LBJ doesn’t even deserve to be called a “libtard.” He is a “libturd”. His mismanagement of the Vietnam War (along with MacNamara) was treasonous, his “Great Society” B.S. that he attempted even while trying to finance a war was lunacy.
To say nothing about having recalled carrier aircraft that were dispatched to aid the USS Liberty that was under attack (by the Israelis). And to rub salt in the wounds, Captain McGonagle of the Liberty was given his Medal of Honor by the Secretary of the Navy at the Washington Naval Yard (in an unpublicized ceremony) instead of being presented with it by LBJ at the White House. No loyalty to the men who died for the US.
Its a shame that the beagle that he picked up by its ears didn’t dig up LBJ’s corpse and take a leak on it. But then again, a dog would never be as disloyal and treacherous as LDJ.

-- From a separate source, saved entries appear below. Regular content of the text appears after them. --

DFT results

| formula | symmetry | case | theory | remark | result |
|---|---|---|---|---|---|
| Ir₉Ta₂Zr | No. 123 | neutral Ir vacancy (site 4 of 4), 24-atom cell, μ_i = μ_i(pure element) | r²SCAN | - | ΔE_f 3.1 eV |
| Tl₂CaBr₄ | No. 12 | (100) facet, 12.2 Å thick film | HSE | - | valence band maximum below the vacuum level 6.8 eV |
| Ni₃Co | No. 123 | (110) facet, 3.5 Å thick film | optPBE-vdW | - | density of electronic states g(E) within roughly 0.2 eV on either side of the Fermi level 1.531 states/eV per atom; spin polarization around the Fermi energy -77.51 %; largest atomic spin magnetic moment 1.835 Bohr magnetons |
| B2 AlIr | - | substitutional Bi on the Al site, 1 of 16 replaced | r²SCAN | - | density of electronic states g(E) within roughly 0.4 eV on either side of the Fermi level 0.501 states/eV per atom |
| RhMgSr₂O₆ | No. 87 | (100) facet, 8.3 Å thick film | MACE-MPA-0 (machine-learned potential) | not the ground state | surface formation energy 1.0 J/m² |
| CsBrF₆ | No. 148 | - | LDA | - | harmonic mean of the directional hole effective masses 2.551 mₑ |
| Mg₂Si | No. 225 | substitutional Ir on the Mg site, 1 of 32 replaced | r²SCAN | - | substitution energy E_sub 1.5 eV |
| SnPt₂ | No. 139 | (100) facet, 3.9 Å thick film | PET-MAD-S 1.6 (machine-learned potential) | - | surface formation energy 1.5 J/m² |
| FeCo5 | Cmmm | (010) surface, 15.8 Å film | HSE | doubtful: it includes the strain energy of another functional's geometry | surface formation energy 1.9 J/m² |
| FeCd₄OSe₄ | No. 82 | - | SCAN+rVV10 | - | total magnetic moment per atom 0.4 μB per atom |
| CuLa₂CsSe₄ | No. 63 | substitutional P on the Se site (next to 1 Cu), 1 of 16 replaced | GGA-PBEsol | - | substitution energy E_sub 2.3 eV |
| Nb₄BaO₆ | No. 123 | substitutional Ca on the Ba site, 1 of 4 replaced | LDA | - | density of electronic states g(E) within roughly 0.4 eV on either side of the Fermi level 0.283 states/eV per atom |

Awww. Poor Richard doesn’t like his liberal heroes turned into movie villains. I don’t see him whining and crying as Ronald Reagan routinely gets turned into the living embodiment of Satan in any Hollywood movie. Johnson supported the Civil Rights Movement as a cynical political calculation, period.
LBJ was a lying, cheating POS who never met an election he could not buy.
And the WaPo knows it.
May his body continue to rot, fester, and smell.
Sure, the movie lies, but it helps the narrative. LBJ would be the first to understand.
Saint Bobby? Say it ain’t so!!!!! LOLOLOL
I could care less if I ever ever see another God bless black people movie
Last decent movie about Negroes was Zulu Dawn
If it's King's picture, you wouldn't want to run the risk of having Johnson overshadow King.
It's a chestnut of biopics, isn't it? The guy who tells the hero that he or she wants to move too far too fast, and the hero doesn't listen and goes on to win.
It's already a cliche but many writers find it hard to structure a story without the awkward device of the heavy or the obstacle.
That narrative logic involves a distortion of history, though, and the racial angle incites passionate controversies.
It becomes an emotional White v. Black thing, whichever side of that divide you're on.
About the rest of it: the country wasn't always what it is now or what it was when you or I thought it was at its best.
People then had serious problems just as now and they were just as clever or as stupid, as good-willed or as malicious in dealing with them as we are now.